India Considers Major TDS Overhaul for Budget 2026
Overview
India's Tax Deducted at Source (TDS) system faces a proposed overhaul for Budget 2026. Experts highlight current complexity, multiple rates, and blocked working capital due to excess deductions, citing a sharp rise in income-tax refunds. Proposals include leveraging the GST network to streamline compliance, consolidating rates, and eliminating physical certificates, aiming to ease business burdens and reduce litigation.
India's tax administration is contemplating a significant overhaul of the Tax Deducted at Source (TDS) and Tax Collected at Source (TCS) framework for Budget 2026. The current system, initially designed for revenue assurance, has evolved into a complex maze for businesses, causing cash-flow issues and increasing litigation.
Complexity and Cash Flow Strain
The existing withholding tax regime is plagued by a multiplicity of rates and thresholds, ranging from 0.1% to 30%. This fragmented structure breeds compliance errors and disputes. Rohinton Sidhwa and Amit Bablani, partners at Deloitte India, noted that "excessive withholding also results in liquidity constraints for taxpayers and additional administrative effort to seek refunds."
Refunds Surge as Indicator
Data from the Central Board of Direct Taxes (CBDT) illustrates the scale of the problem. Income-tax refunds have surged from ₹1.92 lakh crore in FY21 to ₹4.76 lakh crore in FY25. A significant portion of these refunds is attributed to excess TDS and TCS, tying up valuable working capital for businesses and increasing the government's interest payout. Tax professionals argue that despite recent simplifications, the fundamental structure remains cumbersome.
Proposed Simplification Measures
Key reform proposals center on aligning the tax system with the Goods and Services Tax (GST) network. Experts suggest eliminating TDS and TCS for transactions already covered under GST, leveraging the existing invoice-level reporting. This would reduce duplication without adding compliance burden, as suppliers already file GST returns.
Leveraging GST and Rate Consolidation
Deloitte India recommends mandating information returns from suppliers to track transactions.
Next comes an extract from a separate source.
Relaxed structures: In2Ga3P2As3

In In2Ga3P2As3, every P atom was replaced by N or Sb. Each began in the structure of In2Ga3P2As3, and the atoms and the lattice relaxed within its symmetry.

In2Ga3P2As3 (Imm2), relaxed in PBE (VASP):
{"group": "Imm2", "cell": {"a": 4.117, "b": 4.117, "c": 29.241}, "sites": [["As", "2b", 0, 0.5, 0.147], ["As", "2b", 0, 0.5, 0.3563], ["As", "2b", 0, 0.5, 0.7437], ["Ga", "2a", 0, 0, 0.1956], ["Ga", "2a", 0, 0, 0.4044], ["Ga", "2a", 0, 0, 0.5985], ["In", "2a", 0, 0, 0.0015], ["In", "2a", 0, 0, 0.8001], ["P", "2b", 0, 0.5, 0.554], ["P", "2b", 0, 0.5, 0.949]]}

A simplified categorization of withholding tax provisions is also proposed: a 0.1% rate for tangible goods and electronic platforms (excluding GST), 2% for services (excluding GST), and 10% for residual transactions like interest and dividends (excluding GST).
Easing Procedural Burdens
The mandate to issue physical TDS and TCS certificates is deemed redundant, given the electronic tracking via Form 26AS and AIS. Eliminating this requirement could significantly cut compliance costs, especially for small and medium-sized enterprises.
Shift to Trust-Based Compliance
Furthermore, experts are flagging the need to reform stringent prosecution provisions for delays in depositing TDS/TCS, which often cause undue hardship despite voluntary payment with interest. As tax administration becomes more data-driven, the focus is shifting from excessive withholding and penalties towards trust-based compliance. A simpler TDS regime promises to ease cash-flow pressures, reduce litigation, and foster a less adversarial tax environment.